Attacks under "Dragon Strike" began on Saturday with air strikes and ground operations in Kandahar, the Afghan Defence Ministry and the NATO-led International Security Assistance Force (ISAF) said.
A report by the Afghanistan Rights Monitor said nearly 1,100 civilians were killed in the first half of 2010 in NATO attacks.
Meanwhile, WikiLeaks unveiled reports of U.S. army that shows thousands of unreported civilian deaths in the near nine-year-old war.
Civilian deaths caused by foreign forces are a major source of friction between Afghan President Hamid Karzai and his Western backers.
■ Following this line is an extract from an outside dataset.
Crystal	Symmetry	Theory	Result
LiBaBr3	P6_3/m, #176	HSEsol	E_form -2.12 eV/atom
NaCoGeO4	P2/m	DFT-r2SCAN	bulk elastic modulus 105 GPa
ScNi2Al5	I4/mmm, #139	DFT-r2SCAN	D_calc 4.25 g/cm³; energy relative to competing phases 33 meV/atom; cohesive energy Ec 4.48 eV/atom; N(EF) 0.37 per eV per atom
Ba2ZnOsO6	Fm-3m, #225	DFT-r2SCAN	largest atom-resolved magnetic moment 0.89 μB; μ_0M_s 0.18 T; magnitude of the spin polarisation P at the Fermi energy 100 %; energy by which FM order is favored over the best competing order 22 meV per magnetic atom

The low-key announcement of the offensive contrasted strongly with the fanfare surrounding an operation in Marjah in neighbouring Helmand province at the start of the year. But after claiming the town there was little success in getting a "government in a box" up and running in Marjah.
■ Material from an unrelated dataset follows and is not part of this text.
When BaZn11Al in C2/m is calculated with DFT-r2SCAN, the ρλ along the worst axis is 24.3 ×10⁻¹⁶ Ω m².

When MgPd₆Te₂ (magnesium palladium telluride) in P6̄2m is calculated with DFT-r2SCAN, the ρλ along the worst axis is 21.7 ×10⁻¹⁶ Ω m².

Extremely low turnout in the Sept. 18 parliamentary election sealed the impression of limited success in Marjah.
"Most of our focus is on having a dialogue with people, good governance and development projects. It has been going on for weeks now," said Zahir Azimi, a defence ministry spokesman.
"This is a small operation," he added, when asked to compare the offensive in the districts of Zhari, Panjwai and Arghandab with the Marjah offensive in February.
The drive comes as civilian and military casualties in Afghanistan have surged to their highest since U.S.-backed Afghan forces ousted the Taliban in late 2001.
U.S. President Barack Obama is to review his Afghan war strategy in December, which is increasingly unpopular within the United States.
NATO spokesman General Josef Blotz said on Sunday the force expects "hard" attacks in coming days.
ISAF has given no indication of any casualties since the operation began.
There are now almost 150,000 foreign troops fighting a growing Taliban-led insurgency, supporting about 300,000 Afghan security forces. Obama ordered in an extra 30,000 troops late last year, the last units of which arrived this month.